Well, yes. But it’s Sterek Week anyway, kind of like how there’s a World Nutella Day, even though everyone likes to eat Nutella all year round.
After this week’s Teen Wolf episode showed Derek Hale (half of the Sterek pairing) having sex with his new female love interest, Sterek fandom feels in need of some support. And how else to rebel against unwanted canon than a new influx of fanfic? In a post from Tumblr user sinyhale, the rules were set out: Write more fanfic, use a hashtag called “operation positivity,” and above all, post as much as possible until Sterek Week is over.
On the one hand, fandom fests are fun, and it’s always nice to share new fanworks with your friends. On the other, this particular fandom fest seems to be founded on a persecution complex that will seem undeniably bizarre to outsiders. “After recent events,” reads the original Sterek Week prompt post, “some people within the fandom are feeling discouraged or alone – it’s time to cheer everyone up again!”
“Recent events,” of course, being the fact that half of the Sterek pairing is now involved in a straight relationship on the actual show—a development that is making some Sterek fans very upset.

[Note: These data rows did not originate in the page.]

Relaxed structures: Pm-3m LaPd3(100) on Fm-3m NaBr(100)

1 cell of LaPd3(100) on 1 of NaBr(100), with [001] along [011]; the film is strained by −0.4% and −0.4% in the plane and +0.5% along its normal. The learned potential PET-MAD placed the film on the substrate, for up to three pairs of terminations. DFT then relaxed up to 6 Å on each side of the interface, with the rest of the substrate held and the rest of the film rigid, and the same atoms of each slab alone.

The interface (7 Br, 3 La, 7 Na and 9 Pd atoms), relaxed in r2SCAN+rVV10:
26
Lattice="4.165 0 0 0 4.165 0 0 0 44.8" pbc="T T F"
Br 2.084 2.077 6.756
Na 0.003 4.162 6.886
Na 2.091 2.085 9.747
Br 0 4.162 9.784
Na 0 0 12.717
Br 2.083 2.083 12.717
Br 0 0 15.662
Na 2.083 2.083 15.662
Na 0 0 18.607
Br 2.083 2.083 18.607
Na 2.083 2.076 21.507
Br 0.001 4.159 21.593
Br 2.085 2.074 24.428
Na 0.002 4.156 24.667
La 2.086 2.069 27.533
Pd 0.003 4.151 27.958
Pd 0.003 2.068 29.776
Pd 2.085 4.15 29.776
La 2.085 2.067 31.86
Pd 0.003 4.149 31.858
Pd 0.003 2.066 33.918
Pd 2.086 4.149 33.918
Pd 0.001 4.148 35.987
La 2.086 2.066 36.086
Pd 0 2.063 38.019
Pd 2.082 4.147 38.019

The strained slab of Pm-3m LaPd3(100) alone (3 La and 9 Pd atoms), relaxed in r2SCAN+rVV10:
12
Lattice="4.165 0 0 0 4.165 0 0 0 24" pbc="T T F"
La 2.089 2.057 6.803
Pd 0.007 4.138 7.201
Pd 0.007 2.055 9.001
Pd 2.09 4.138 9.001
La 2.09 2.056 11.105
Pd 0.008 4.138 11.093
Pd 0.008 2.056 13.158
Pd 2.091 4.139 13.157
Pd 0.006 4.138 15.226
La 2.091 2.056 15.326
Pd 0.005 2.053 17.258
Pd 2.087 4.137 17.258

The interface (7 Br, 3 La, 7 Na and 9 Pd atoms), relaxed in r2SCAN+rVV10:
26
Lattice="4.165 0 0 0 4.165 0 0 0 44.8" pbc="T T F"
Br 2.084 2.077 6.988
Na 0.003 4.162 7.117
Na 2.091 2.085 9.979
Br 0 4.162 10.016
Na 0 0 12.949
Br 2.083 2.083 12.949
Br 0 0 15.894
Na 2.083 2.083 15.894
Na 0 0 18.839
Br 2.083 2.083 18.839
Br 4.163 0.004 21.778
Na 2.081 2.087 21.771
Br 2.068 2.082 24.738
Na 4.139 4.154 24.683
Pd 3.215 1.172 27.306
Pd 1.142 3.247 27.31
La 1.204 1.238 29.299
Pd 3.294 3.327 29.367
Pd 3.281 1.233 31.432
Pd 1.2 3.314 31.432
La 1.194 1.229 33.488
Pd 3.278 3.312 33.502
Pd 3.282 1.227 35.627
Pd 1.201 3.311 35.626
Pd 3.281 3.308 37.46
La 1.197 1.232 37.844

The strained slab of Pm-3m LaPd3(100) alone (3 La and 9 Pd atoms), relaxed in r2SCAN+rVV10:
12
Lattice="4.165 0 0 0 4.165 0 0 0 24" pbc="T T F"
Pd 3.273 1.232 6.744
Pd 1.191 3.314 6.744
La 1.191 1.232 8.7
Pd 3.274 3.315 8.788
Pd 3.274 1.232 10.853
Pd 1.192 3.315 10.853
La 1.192 1.233 12.903
Pd 3.276 3.316 12.917
Pd 3.28 1.231 15.042
Pd 1.198 3.315 15.041
Pd 3.278 3.313 16.875
La 1.195 1.236 17.259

This marks a curious trend in Teen Wolf fandom: the idea that the Sterek pairing (or its fans) are somehow “under attack,” either by the show itself, or by fans of the romance between Derek and his female love interest. Oddly enough, this trend has a lot in common with the vast numbers of Larry Stylinson (Louis Tomlinson and Harry Styles from the band One Direction) shippers who, despite being the majority in One Direction fandom, still believe they are the persecuted underdog.
Image via sinyhale/Tumblr
The idea of Sterek Week is founded in positivity and a desire to promote a more cheerful community spirit in Teen Wolf fandom. Unfortunately, it’s likely to have the opposite effect. Much of the conflict in Teen Wolf fandom comes from the fact that Sterek fans tend to dominate the fandom’s online presence, creating a “with us or against us” kind of attitude. Many non-Sterek fans have come to associate Sterek fandom with an aggressive campaign to make the Stiles/Derek pairing canon, which Daily Dot writer Aja Romano discussed earlier this week in “Why slashtivism is hurting Teen Wolf fans.”

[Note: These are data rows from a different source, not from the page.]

Relaxed structures: MgZr4N5

In MgZr4N5, one N atom in 15 (next to 2 Mg and 4 Zr) was replaced by H or C. All runs used one cell of 30 atoms, in which the atoms and the lattice relaxed.

MgZr4N5 (I4/m), relaxed in BEEF-vdW (VASP):
{"group": "I4/m", "cell": {"a": 7.228, "c": 4.557}, "sites": [["Mg", "2a", 0, 0, 0], ["N", "2b", 0, 0, 0.5], ["N", "8h", 0.0959, 0.2969, 0], ["Zr", "8h", 0.1041, 0.2986, 0.5]]}

H substituting for N (next to 2 Mg and 4 Zr) in MgZr4N5 (I4/m), 1 in 15, relaxed in r2SCAN (VASP):
{"group": "I4/m", "cell": {"a": 7.198, "c": 13.667}, "sites": [["H", "2a", 0, 0, 0], ["Mg", "2b", 0, 0, 0.5], ["Mg", "4e", 0, 0, 0.1752], ["N", "4e", 0, 0, 0.3345], ["N", "8h", 0.0984, 0.7045, 0.5], ["N", "16i", 0.0955, 0.705, 0.1668], ["Zr", "8h", 0.1106, 0.6877, 0], ["Zr", "16i", 0.1049, 0.7004, 0.3335]]}

H substituting for N (next to 2 Mg and 4 Zr) in MgZr4N5 (I4/m), 1 in 15, relaxed in PBEsol (VASP):
{"group": "I4/m", "cell": {"a": 7.154, "c": 13.576}, "sites": [["H", "2a", 0, 0, 0], ["Mg", "2b", 0, 0, 0.5], ["Mg", "4e", 0, 0, 0.1739], ["N", "4e", 0, 0, 0.3345], ["N", "8h", 0.0986, 0.7035, 0.5], ["N", "16i", 0.096, 0.7041, 0.1667], ["Zr", "8h", 0.1099, 0.6882, 0], ["Zr", "16i", 0.1041, 0.7005, 0.3332]]}

H substituting for N (next to 2 Mg and 4 Zr) in MgZr4N5 (I4/m), 1 in 15, relaxed in BEEF-vdW (VASP):
{"group": "I4/m", "cell": {"a": 7.229, "c": 13.719}, "sites": [["H", "2a", 0, 0, 0], ["Mg", "2b", 0, 0, 0.5], ["Mg", "4e", 0, 0, 0.1743], ["N", "4e", 0, 0, 0.3345], ["N", "8h", 0.0982, 0.7047, 0.5], ["N", "16i", 0.0954, 0.7053, 0.1666], ["Zr", "8h", 0.1104, 0.6875, 0], ["Zr", "16i", 0.1044, 0.7004, 0.3332]]}

C substituting for N (next to 2 Mg and 4 Zr) in MgZr4N5 (I4/m), 1 in 15, relaxed in r2SCAN (VASP):
{"group": "I4/m", "cell": {"a": 7.223, "c": 13.623}, "sites": [["C", "2a", 0, 0, 0], ["Mg", "2b", 0, 0, 0.5], ["Mg", "4e", 0, 0, 0.1666], ["N", "4e", 0, 0, 0.333], ["N", "8h", 0.098, 0.7031, 0.5], ["N", "16i", 0.0975, 0.6996, 0.1676], ["Zr", "8h", 0.1022, 0.7038, 0], ["Zr", "16i", 0.1046, 0.7014, 0.3336]]}

C substituting for N (next to 2 Mg and 4 Zr) in MgZr4N5 (I4/m), 1 in 15, relaxed in PBEsol (VASP):
{"group": "I4/m", "cell": {"a": 7.177, "c": 13.543}, "sites": [["C", "2a", 0, 0, 0], ["Mg", "2b", 0, 0, 0.5], ["Mg", "4e", 0, 0, 0.1666], ["N", "4e", 0, 0, 0.3331], ["N", "8h", 0.0984, 0.7026, 0.5], ["N", "16i", 0.0976, 0.6994, 0.1676], ["Zr", "8h", 0.102, 0.7029, 0], ["Zr", "16i", 0.1041, 0.7013, 0.3335]]}

C substituting for N (next to 2 Mg and 4 Zr) in MgZr4N5 (I4/m), 1 in 15, relaxed in BEEF-vdW (VASP):
{"group": "I4/m", "cell": {"a": 7.251, "c": 13.679}, "sites": [["C", "2a", 0, 0, 0], ["Mg", "2b", 0, 0, 0.5], ["Mg", "4e", 0, 0, 0.1665], ["N", "4e", 0, 0, 0.333], ["N", "8h", 0.0979, 0.7034, 0.5], ["N", "16i", 0.0973, 0.7001, 0.1676], ["Zr", "8h", 0.1017, 0.7039, 0], ["Zr", "16i", 0.1043, 0.7012, 0.3336]]}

Even Sterek Week’s tagline is strangely defensive: “We are not the abominations. We are the Alphas.” This is actually a reference to Teen Wolf showrunner Jeff Davis describing Sterek fans as the “Alphas of fandom,” but it implicitly promotes the same divisive, us-and-them attitude that led to Sterek fandom’s problems in the first place. Was anyone actually calling Sterek fans an abomination? Doubtful. Is a sudden influx of extra Sterek posts, combined with the message that Sterek fans are “Alphas,” going to endear them to the rest of Teen Wolf fandom? Almost certainly not.

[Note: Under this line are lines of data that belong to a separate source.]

Relaxed surfaces of LaCaTeP (R3m)

Miller indices refer to the conventional cell with roughly a = 4.3 Å, c = 21.4 Å. A slab's termination, or an adsorbate's site, needn't be the most stable one. Unless it was free, the lattice is the bulk crystal's, which may come from another functional.

A (11-20) slab (4 Ca, 4 La, 4 P and 4 Te atoms), relaxed in RPBE:
16
Lattice="7.6676 0 0 2.5559 7.3316 0 0 0 22.2804" pbc="T T F"
Te 7.657 5.226 7.622
La 0.127 0.02 7.988
P 2.506 1.518 7.975
Ca 5.042 3.213 8.122
Ca 1.221 3.249 9.868
La 6.438 7.306 9.871
P 6.434 1.511 9.959
Te 3.803 5.237 10.049
Te 7.636 5.237 12.232
P 2.6 1.511 12.322
Ca 5.055 3.249 12.412
La 2.604 7.306 12.409
Ca 1.209 3.213 14.158
La 3.961 0.02 14.292
P 6.339 1.518 14.305
Te 3.823 5.226 14.659

A (11-20) slab with H added as an adsorbate (4 Ca, 1 H, 4 La, 4 P and 4 Te atoms), relaxed in RPBE with the first 8 atoms held:
17
Lattice="7.6676 0 0 2.5559 7.3316 0 0 0 22.2804" pbc="T T F"
Te 7.657 5.226 6.372
La 0.127 0.02 6.738
P 2.506 1.518 6.725
Ca 5.042 3.213 6.872
Ca 1.221 3.249 8.618
La 6.438 7.306 8.621
P 6.434 1.511 8.709
Te 3.803 5.237 8.799
La 0.034 0.011 11.036
Ca 5.076 3.197 11.036
Te 7.66 5.214 10.975
P 2.608 1.515 11.068
Ca 1.336 3.258 12.892
La 6.436 7.277 12.968
P 6.367 1.694 13.247
Te 3.844 5.269 13.341
H 6.827 0.335 13.511

A (11-20) slab with H added as an adsorbate (4 Ca, 1 H, 4 La, 4 P and 4 Te atoms), relaxed in RPBE with the first 8 atoms held:
17
Lattice="7.6676 0 0 2.5559 7.3316 0 0 0 22.2804" pbc="T T F"
Te 7.657 5.226 6.372
La 0.127 0.02 6.738
P 2.506 1.518 6.725
Ca 5.042 3.213 6.872
Ca 1.221 3.249 8.618
La 6.438 7.306 8.621
P 6.434 1.511 8.709
Te 3.803 5.237 8.799
Te 7.682 5.224 10.97
La 0.048 0.029 11.055
P 2.633 1.503 11.058
Ca 5.082 3.218 11.061
Ca 1.343 3.234 12.87
La 6.434 7.251 12.979
P 6.402 1.588 13.185
Te 3.82 5.278 13.357
H 6.079 2.972 13.496

A (11-20) slab with H added as an adsorbate (4 Ca, 1 H, 4 La, 4 P and 4 Te atoms, net moment 0.8 μB), relaxed in RPBE with the first 8 atoms held:
17
Lattice="7.6676 0 0 2.5559 7.3316 0 0 0 22.2804" pbc="T T F"
Te 7.657 5.226 6.372
La 0.127 0.02 6.738
P 2.506 1.518 6.725
Ca 5.042 3.213 6.872
Ca 1.221 3.249 8.618
La 6.438 7.306 8.621
P 6.434 1.511 8.709
Te 3.803 5.237 8.799
P 2.581 1.518 10.897
Ca 5.118 3.254 11.015
Te 7.679 5.247 11.035
La 2.572 7.326 11.113
P 6.366 1.587 13.046
La 3.758 0.2 13.135
Ca 1.372 3.123 13.059
Te 3.915 5.208 13.306
H 2.478 1.686 14.246

A (11-20) slab with H added as an adsorbate (4 Ca, 1 H, 4 La, 4 P and 4 Te atoms, net moment 0.1 μB), relaxed in RPBE with the first 8 atoms held:
17
Lattice="7.6676 0 0 2.5559 7.3316 0 0 0 22.2804" pbc="T T F"
Te 7.657 5.226 6.372
La 0.127 0.02 6.738
P 2.506 1.518 6.725
Ca 5.042 3.213 6.872
Ca 1.221 3.249 8.618
La 6.438 7.306 8.621
P 6.434 1.511 8.709
Te 3.803 5.237 8.799
P 2.504 1.476 10.988
Te 7.609 5.208 10.98
Ca 5.067 3.245 11.136
La 10.175 7.249 11.137
H 3.186 2.127 12.264
Ca 8.747 3.152 12.947
P 6.278 1.523 13.054
La 6.465 7.297 13.055
Te 3.773 5.225 13.396

A (11-20) slab with H added as an adsorbate (4 Ca, 1 H, 4 La, 4 P and 4 Te atoms, net moment 0.9 μB), relaxed in RPBE with the first 8 atoms held:
17
Lattice="7.6676 0 0 2.5559 7.3316 0 0 0 22.2804" pbc="T T F"
Te 7.657 5.226 6.372
La 0.127 0.02 6.738
P 2.506 1.518 6.725
Ca 5.042 3.213 6.872
Ca 1.221 3.249 8.618
La 6.438 7.306 8.621
P 6.434 1.511 8.709
Te 3.803 5.237 8.799
P 2.577 1.557 10.792
Ca 5.086 3.209 10.949
Te 7.659 5.28 11.055
La 0.083 0.001 11.333
Ca 1.215 3.082 12.925
La 3.679 0.105 12.987
P 6.164 1.625 13.075
H 1.54 0.904 13.392
Te 3.877 4.934 13.384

It’s hard to tell how much Sterek Week has caught on so far. The Tumblr tag seems pretty popular, with plenty of awesome fanart and new fanfic, but then again a lot of people would’ve been posting about Sterek every day anyway.
Hopefully the friendly message of Teen Wolf’s “operation positivity” hashtag goes as planned, and unites the fandom rather than widening the Sterek-based divide.